Resolve many-to-1 and 1-to-many matches in matched data.

Parameters:
  • matched_data (pd.DataFrame) – DataFrame containing matched data with columns: - feature_id_var: identifier column (e.g. feature_id) - index_col: index column (e.g. s_id) - other columns: data columns to be aggregated

  • feature_id_var (str, default="feature_id") – Name of the identifier column

  • index_col (str, default="s_id") – Name of the column to use as index

  • numeric_agg (str, default="weighted_mean") – Method to aggregate numeric columns: - “weighted_mean”: weighted by inverse of feature_id frequency (default) - “mean”: simple arithmetic mean - “first”: first value after sorting by feature_id_var (requires feature_id_var) - “max”: maximum value

  • keep_id_col (bool, default=True) – Whether to keep and rollup the feature_id_var in the output.
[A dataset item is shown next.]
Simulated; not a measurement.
{"formula": "CuSeO3·2H2O", "space_group": "P2_12_12_1", "property": "electronic permittivity and Born charges", "method": {"name": "HSE06 perturbation theory, with the ions held, on the structure from r²SCAN, in its magnetic order", "program": "dft", "known_error": "In our tests of HSE06 on 15 magnetic insulators, beside four in which it gave no value or didn't finish, the electronic permittivity was typically 6% from the measured one, and no crystal's mean error was much over 10%, except in two compounds of Eu, whose values were 20 and 51% too high, but no tested crystal was molecular or hydrogen-bonded."}, "notes": ["The indices and the reflectance, at normal incidence, hold well below the gap and above the vibrations, and the polarisability is by Clausius and Mossotti's relation. A single permittivity is a mean over directions, and the single index and the reflectance follow from the mean electronic permittivity. The principal indices are listed lowest first, and the birefringence is their spread.", "Tensors have x along a and y in the plane of a and b, and a Born tensor is that of the atom at its site's listed position, with a row for each direction of the field. An element's sites are numbered in the structure's order.", "The structure's stability wasn't tested in HSE06.", "The remaining notes are on the crystal's structure and ground state.", "r²SCAN can choose the wrong magnetic order, or give one to a crystal that really has none."], "caution": "The crystal's structure or ground state is in some doubt; see the notes after the results.", "structure": {"cell": {"a": 6.604, "b": 7.367, "c": 9.175}, "sites": [["Cu", "4a", 0.2275, 0.0381, 0.0971], ["H", "4a", 0.0103, 0.449, 0.1576], ["H", "4a", 0.0691, 0.6476, 0.1809], ["H", "4a", 0.121, 0.3158, 0.9439], ["H", "4a", 0.1904, 0.624, 0.541], ["Se", "4a", 0.0223, 0.7911, 0.8597], ["O", "4a", 0.0018, 0.9793, 0.9685], ["O", "4a", 0.019, 0.8915, 0.6903], ["O", "4a", 0.0463, 0.064, 0.3102], ["O", "4a", 0.188, 0.2958, 0.0399], ["O", "4a", 0.223, 0.2176, 0.6382]], "relaxed_in": "r²SCAN", "starting_structure": "a measured one from the Crystallography Open Database"}, "values": {"electronic_permittivity": 2.9, "refractive_index": 1.7, "principal_refractive_indices": [1.691, 1.707, 1.715], "birefringence": 0.024, "reflectance_below_the_gap": 0.068, "electronic_polarisability_Å3_per_formula_unit": 10.3, "electronic_permittivity_tensor": [[2.86, 0, 0], [0, 2.94, 0], [0, 0, 2.91]], "born_charges_e": [{"site": "Cu", "mean": 2.08, "tensor": [[1.92, -0.16, 0.47], [0.21, 2.35, 0.03], [0.75, 0.05, 1.97]]}, {"site": "H1", "mean": 0.5, "tensor": [[0.44, -0.18, -0.14], [-0.14, 0.58, 0.12], [-0.08, 0.13, 0.49]]}, {"site": "H2", "mean": 0.62, "tensor": [[0.96, 0.58, -0.12], [0.35, 0.55, -0.08], [-0.06, -0.09, 0.36]]}, {"site": "H3", "mean": 0.74, "tensor": [[0.65, -0.14, 0.55], [-0.18, 0.36, -0.27], [0.65, -0.22, 1.21]]}, {"site": "H4", "mean": 0.72, "tensor": [[0.98, 0.53, -0.06], [0.78, 0.9, -0.02], [-0.17, -0.1, 0.27]]}, {"site": "Se", "mean": 2.7, "tensor": [[2.27, 0.97, -0.02], [0.91, 2.59, -0.01], [-0.22, 0.31, 3.24]]}, {"site": "O1", "mean": -1.61, "tensor": [[-1.29, -0.23, -0.56], [0.27, -1.87, -0.53], [-0.15, -1.09, -1.67]]}, {"site": "O2", "mean": -1.67, "tensor": [[-1.11, -0.39, 0.33], [-0.26, -1.31, 0.48], [-0.04, 0.72, -2.59]]}, {"site": "O3", "mean": -1.15, "tensor": [[-1.29, 0.22, 0.24], [0.12, -0.99, -0.11], [0.15, -0.01, -1.18]]}, {"site": "O4", "mean": -1.34, "tensor": [[-1.25, -0.03, -0.28], [-0.16, -1.54, 0.14], [-0.42, 0.1, -1.22]]}, {"site": "O5", "mean": -1.6, "tensor": [[-2.28, 0.36, 0.05], [0.96, -1.62, -0.19], [0.26, -0.11, -0.9]]}]}, "measured": ["Measured: refractive index 1.732 (chalcomenite, at 589 nm)."], "ground_state": {"method": "r²SCAN", "program": "dft", "energy_above_hull_meV_per_atom": 0, "magnetic_order": "antiferromagnetic"}, "notes_on_the_results": {"notes": ["The remaining notes are on the crystal's structure and ground state.", "Without a U, the gap in r²SCAN of a compound with moments on an open d shell can be several times too narrow."]}, "run_times": {"this_property": ["HSE06 single point (44 atoms, 12 k-points, spin-polarised): 2.4 min on 16 vCPUs (Intel Xeon).", "HSE06 DFPT permittivity and Born charges with their ground state (44 atoms, 12 k-points, further k-points of its own for the field's response, spin-polarised): 17 min on 32 vCPUs (Intel Xeon).", "Together these used 9.5 vCPU-hours."]}}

If False, feature_id_var will be dropped from the output.

Returns:

DataFrame with resolved matches: - Many-to-1: numeric columns are aggregated using specified method - 1-to-many: adds a count column showing number of matches - Index is set to index_col and named accordingly

Return type:

pd.DataFrame

Raises:
  • KeyError – If feature_id_var is not present in the DataFrame

  • TypeError – If DataFrame contains unsupported data types (boolean or datetime)